The regional parliament responded to the arrests by adopting a resolution backing civil disobedience.
Leaders of the separatist movement insisted on Tuesday they are non-violent.
“The road toward the Catalan republic is inevitable,” Pere Aragones, Catalonia’s deputy head of government, said in a ceremony in Barcelona. “We want to build it peacefully and for everybody.”
A group of demonstrators briefly blocked a highway near the Catalan city of Tarragona on Tuesday evening, a police spokesman said, adding that a few garbage containers and fences were toppled during some tense moments in Barcelona, while in the morning protesters threw eggs at police in the city of Girona.
But despite fears of major disruptions, the rallies were more peaceful than during the referendum’s first anniversary, when protesters tried to storm parliament, clashed with police and blocked train tracks and highways.
Turnout for the protests in Barcelona was about 18,000, according to TV3 television and La Vanguardia newspaper, citing police sources, around 10 times less than during the anniversary last year. Official estimates were not yet available.
In another sign of fatigue, demonstrators for the Catalan regional holiday last month, traditionally seen as a gauge of the strength of the movement, were also way down on previous years..
“People are frustrated. People will bypass politicians if they don’t get down to work,” a protester in Barcelona, Xavi, 44 said.
In 2017, Madrid responded to the declaration of independence by the wealthy region’s parliament by imposing direct rule on the region for months, sidelining regional authorities.
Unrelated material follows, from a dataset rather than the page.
Output of a DFT surrogate for known or invented materials (not calculations).

ML-r2SCAN predicts that monoclinic Ta$_{12}$Y$_{4}$O$_{35}$S (#6) has a formation energy from the elements of -3.21 eV atom⁻¹. ML-r2SCAN gives orthorhombic PdNi$_{3}$Cu$_{8}$Ho$_{4}$ (#63) (remark: without LO-TO splitting) a top zone-centre optical mode of 260 cm-1. ML-r2SCAN gives orthorhombic HgAg$_{2}$GeS$_{4}$ (#31) an electronic part of the relative permittivity (ε$_{el}$) of 7.46. ML-r2SCAN+rVV10 predicts that amorphous Si28Ga53Te19 (remark: a learned potential made the glass) has a mass per unit volume of 4.84 g/cc.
- C2H7N3S in P2_1/c: ML-HSE06 estimated minimum vertical gap between the valence and conduction bands 5.0 eV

Acting prime minister Pedro Sanchez said on Tuesday Madrid was ready to again apply direct rule in Catalonia if the regional government broke any laws.
He pointed to the refusal of separatist leaders to condemn the seven activists arrested last week. The leaders said Madrid was trying to paint separatists as a violent movement, a label they reject.
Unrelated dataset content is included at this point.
Approximate values from a learned model for real and hypothetical materials (not first-principles results):

ML-r2SCAN+rVV10 run on ML InSe in contact with graphite finished: W_ad (unrelaxed) = 0.26 J m⁻²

“We urge the Catalan independence movement not to play with fire, not to make the worst possible mistake, which is to look the other way if there are signs of violence, as we have unfortunately seen in recent weeks,” Sanchez said in an interview with broadcaster Cadena Ser.
Laura Borras, a lawmaker for secessionist Junts per Catalunya, said in comments to Reuters that it was the Spanish government that had “set fire to Catalan society” with its actions.
The seven activists arrested last week are alleged to be linked to the grassroots CDR, one of the organizers of some of Tuesday’s protests.